» **The problem**
Copy every line below exactly.

» **Given information**
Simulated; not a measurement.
{"formula": "Zr9Co7In14", "space_group": "Fm-3m", "property": "Raman spectrum", "method": {"name": "harmonic modes at Γ, from force constants by displacements in r²SCAN", "program": "The DFT code, with our own scripts for the modes and their symmetries", "known_error": "In our tests on 8 metals, half of 23 measured Raman lines were met within 2.1%, but three were 13 to 15% off."}, "notes": ["The lines' areas aren't calculated.", "Scattering by magnons is left out.", "The k-points can move a metal's low modes far: in our tests a denser mesh raised one by half in one metal, and made a large imaginary one real in another.", "The remaining notes are on the crystal's structure and ground state.", "r²SCAN puts the magnetic metals Cr, Fe and Co too low in energy beside many of their compounds, so one that has been made can seem unstable, most of all where that element is among its competing phases.", "r²SCAN can give a metal moments that are too large, or that the real one lacks, and can choose the wrong order."], "caution": "Some of these results are doubtful; see the notes after them.", "structure": {"cell": {"a": 13.278}, "sites": [["Zr", "4a", 0, 0, 0], ["Zr", "32f", 0.3789, 0.3789, 0.3789], ["Co", "4b", 0.5, 0.5, 0.5], ["Co", "24e", 0.2776, 0, 0], ["In", "8c", 0.25, 0.25, 0.25], ["In", "48h", 0, 0.1707, 0.1707]], "relaxed_in": "r²SCAN", "starting_structure": "a calculated one from the Materials Project"}, "values": {"lines_allowed_by_symmetry": 13, "strongest_line_cm-1": null, "strongest_line_percent_of_area": null, "strongest_line_efficiency_1e-9_per_cm_per_sr": null, "total_efficiency_1e-9_per_cm_per_sr": null, "lines": [{"frequency_cm-1": 79, "symmetry": "T2g", "kinetic_energy_and_motion": "In 69%, Zr 29%"}, {"frequency_cm-1": 94, "symmetry": "T2g", "kinetic_energy_and_motion": "In 97%"}, {"frequency_cm-1": 106, "symmetry": "Eg", "kinetic_energy_and_motion": "In 65%, Co 21%"}, {"frequency_cm-1": 138, "symmetry": "Eg", "kinetic_energy_and_motion": "In 87%"}, {"frequency_cm-1": 139, "symmetry": "T2g", "kinetic_energy_and_motion": "In 91%"}, {"frequency_cm-1": 151, "symmetry": "A1g", "kinetic_energy_and_motion": "In 97%"}, {"frequency_cm-1": 158, "symmetry": "T2g", "kinetic_energy_and_motion": "Zr 58%, In 33%"}, {"frequency_cm-1": 187, "symmetry": "Eg", "kinetic_energy_and_motion": "Co 54%, In 43%"}, {"frequency_cm-1": 192, "symmetry": "T2g", "kinetic_energy_and_motion": "Zr 87%"}, {"frequency_cm-1": 194, "symmetry": "A1g", "kinetic_energy_and_motion": "Co 74%, Zr 25%"}, {"frequency_cm-1": 208, "symmetry": "Eg", "kinetic_energy_and_motion": "Zr 83%"}, {"frequency_cm-1": 209, "symmetry": "T2g", "kinetic_energy_and_motion": "Co 83%, Zr 15%"}, {"frequency_cm-1": 234, "symmetry": "A1g", "kinetic_energy_and_motion": "Zr 74%, Co 24%"}], "optical_modes_by_where_symmetry_allows_them": {"Raman": "3A1g + 4Eg + 6T2g", "infrared": "9T1u", "neither Raman nor infrared": "A2g + 2A2u + 2Eu + 4T1g + 4T2u"}}, "ground_state": {"method": "r²SCAN", "program": "dft", "energy_above_hull_meV_per_atom": 17, "magnetic_order": "ferromagnetic"}, "notes_on_the_results": {"notes": ["In r²SCAN the crystal has no gap, so any laser would be in resonance.", "A separate calculation of its harmonic spectrum, by frozen waves, found no imaginary mode at its own wavevectors."]}, "run_times": {"this_property": ["r²SCAN finite-difference Γ-point phonons with their ground state (30 atoms, 6×6×6 k-mesh, spin-polarised): 86 min on 16 vCPUs (AMD EPYC)."]}}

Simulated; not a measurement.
{"formula": "La2IrGa7", "space_group": "P-4m2", "property": "Bader charges", "method": {"name": "r²SCAN, with Bader's analysis of the density", "program": "our DFT code", "known_error": "In our tests on over 100 crystals, our DFT code's and VASP's mean charges of an element differed by 0.01 e in the median, and by about 0.3 e at most, in perchlorates, where our DFT code's match a calculation with all the electrons."}, "notes": ["Sites are numbered by element in the order of the structure's list, and are given only where an element's atoms differ by 0.05 e or more.", "A Bader charge is not an oxidation state: in a salt it's usually smaller, and in an alloy it also counts how the atoms share the space.", "Our own script averages the atoms' charges, and gives any maximum of the density on a bond between two like atoms of a non-metal or metalloid to those atoms.", "Electrons between the atoms, as in an electride, count as an atom's unless the density has a maximum there.", "The values leave out spin–orbit coupling."], "structure": {"cell": {"a": 4.307, "c": 10.635}, "sites": [["La", "2g", 0, 0.5, 0.2448], ["Ir", "1a", 0, 0, 0], ["Ga", "1b", 0.5, 0.5, 0], ["Ga", "1c", 0.5, 0.5, 0.5], ["Ga", "1d", 0, 0, 0.5], ["Ga", "2g", 0, 0.5, 0.6367], ["Ga", "2g", 0, 0.5, 0.8746]], "relaxed_in": "r²SCAN", "starting_structure": "a calculated one from the Alexandria database"}, "values": {"mean_charges_e": {"La": 1.48, "Ir": -1.37, "Ga": -0.23}, "charges_of_unlike_sites_e": {"Ga1": -0.02, "Ga2": -0.23, "Ga3": -0.22, "Ga4": -0.49, "Ga5": -0.07}, "mean_basin_volumes_Å3": {"La": 22.6, "Ir": 24.6, "Ga": 18.2}}, "ground_state": {"method": "r²SCAN", "program": "our DFT code", "energy_above_hull_meV_per_atom": 85, "magnetic_order": "none"}, "run_times": {"this_property": ["Our DFT code, r²SCAN single point with Bader charges (10 atoms, 432 k-points): 58 s on 4 vCPUs (Intel Xeon)."]}}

» **Task answer**
Simulated; not a measurement.
{"formula": "Zr9Co7In14", "space_group": "Fm-3m", "property": "Raman spectrum", "method": {"name": "harmonic modes at Γ, from force constants by displacements in r²SCAN", "program": "The DFT code, with our own scripts for the modes and their symmetries", "known_error": "In our tests on 8 metals, half of 23 measured Raman lines were met within 2.1%, but three were 13 to 15% off."}, "notes": ["The lines' areas aren't calculated.", "Scattering by magnons is left out.", "The k-points can move a metal's low modes far: in our tests a denser mesh raised one by half in one metal, and made a large imaginary one real in another.", "The remaining notes are on the crystal's structure and ground state.", "r²SCAN puts the magnetic metals Cr, Fe and Co too low in energy beside many of their compounds, so one that has been made can seem unstable, most of all where that element is among its competing phases.", "r²SCAN can give a metal moments that are too large, or that the real one lacks, and can choose the wrong order."], "caution": "Some of these results are doubtful; see the notes after them.", "structure": {"cell": {"a": 13.278}, "sites": [["Zr", "4a", 0, 0, 0], ["Zr", "32f", 0.3789, 0.3789, 0.3789], ["Co", "4b", 0.5, 0.5, 0.5], ["Co", "24e", 0.2776, 0, 0], ["In", "8c", 0.25, 0.25, 0.25], ["In", "48h", 0, 0.1707, 0.1707]], "relaxed_in": "r²SCAN", "starting_structure": "a calculated one from the Materials Project"}, "values": {"lines_allowed_by_symmetry": 13, "strongest_line_cm-1": null, "strongest_line_percent_of_area": null, "strongest_line_efficiency_1e-9_per_cm_per_sr": null, "total_efficiency_1e-9_per_cm_per_sr": null, "lines": [{"frequency_cm-1": 79, "symmetry": "T2g", "kinetic_energy_and_motion": "In 69%, Zr 29%"}, {"frequency_cm-1": 94, "symmetry": "T2g", "kinetic_energy_and_motion": "In 97%"}, {"frequency_cm-1": 106, "symmetry": "Eg", "kinetic_energy_and_motion": "In 65%, Co 21%"}, {"frequency_cm-1": 138, "symmetry": "Eg", "kinetic_energy_and_motion": "In 87%"}, {"frequency_cm-1": 139, "symmetry": "T2g", "kinetic_energy_and_motion": "In 91%"}, {"frequency_cm-1": 151, "symmetry": "A1g", "kinetic_energy_and_motion": "In 97%"}, {"frequency_cm-1": 158, "symmetry": "T2g", "kinetic_energy_and_motion": "Zr 58%, In 33%"}, {"frequency_cm-1": 187, "symmetry": "Eg", "kinetic_energy_and_motion": "Co 54%, In 43%"}, {"frequency_cm-1": 192, "symmetry": "T2g", "kinetic_energy_and_motion": "Zr 87%"}, {"frequency_cm-1": 194, "symmetry": "A1g", "kinetic_energy_and_motion": "Co 74%, Zr 25%"}, {"frequency_cm-1": 208, "symmetry": "Eg", "kinetic_energy_and_motion": "Zr 83%"}, {"frequency_cm-1": 209, "symmetry": "T2g", "kinetic_energy_and_motion": "Co 83%, Zr 15%"}, {"frequency_cm-1": 234, "symmetry": "A1g", "kinetic_energy_and_motion": "Zr 74%, Co 24%"}], "optical_modes_by_where_symmetry_allows_them": {"Raman": "3A1g + 4Eg + 6T2g", "infrared": "9T1u", "neither Raman nor infrared": "A2g + 2A2u + 2Eu + 4T1g + 4T2u"}}, "ground_state": {"method": "r²SCAN", "program": "dft", "energy_above_hull_meV_per_atom": 17, "magnetic_order": "ferromagnetic"}, "notes_on_the_results": {"notes": ["In r²SCAN the crystal has no gap, so any laser would be in resonance.", "A separate calculation of its harmonic spectrum, by frozen waves, found no imaginary mode at its own wavevectors."]}, "run_times": {"this_property": ["r²SCAN finite-difference Γ-point phonons with their ground state (30 atoms, 6×6×6 k-mesh, spin-polarised): 86 min on 16 vCPUs (AMD EPYC)."]}}

Simulated; not a measurement.
{"formula": "La2IrGa7", "space_group": "P-4m2", "property": "Bader charges", "method": {"name": "r²SCAN, with Bader's analysis of the density", "program": "our DFT code", "known_error": "In our tests on over 100 crystals, our DFT code's and VASP's mean charges of an element differed by 0.01 e in the median, and by about 0.3 e at most, in perchlorates, where our DFT code's match a calculation with all the electrons."}, "notes": ["Sites are numbered by element in the order of the structure's list, and are given only where an element's atoms differ by 0.05 e or more.", "A Bader charge is not an oxidation state: in a salt it's usually smaller, and in an alloy it also counts how the atoms share the space.", "Our own script averages the atoms' charges, and gives any maximum of the density on a bond between two like atoms of a non-metal or metalloid to those atoms.", "Electrons between the atoms, as in an electride, count as an atom's unless the density has a maximum there.", "The values leave out spin–orbit coupling."], "structure": {"cell": {"a": 4.307, "c": 10.635}, "sites": [["La", "2g", 0, 0.5, 0.2448], ["Ir", "1a", 0, 0, 0], ["Ga", "1b", 0.5, 0.5, 0], ["Ga", "1c", 0.5, 0.5, 0.5], ["Ga", "1d", 0, 0, 0.5], ["Ga", "2g", 0, 0.5, 0.6367], ["Ga", "2g", 0, 0.5, 0.8746]], "relaxed_in": "r²SCAN", "starting_structure": "a calculated one from the Alexandria database"}, "values": {"mean_charges_e": {"La": 1.48, "Ir": -1.37, "Ga": -0.23}, "charges_of_unlike_sites_e": {"Ga1": -0.02, "Ga2": -0.23, "Ga3": -0.22, "Ga4": -0.49, "Ga5": -0.07}, "mean_basin_volumes_Å3": {"La": 22.6, "Ir": 24.6, "Ga": 18.2}}, "ground_state": {"method": "r²SCAN", "program": "our DFT code", "energy_above_hull_meV_per_atom": 85, "magnetic_order": "none"}, "run_times": {"this_property": ["Our DFT code, r²SCAN single point with Bader charges (10 atoms, 432 k-points): 58 s on 4 vCPUs (Intel Xeon)."]}}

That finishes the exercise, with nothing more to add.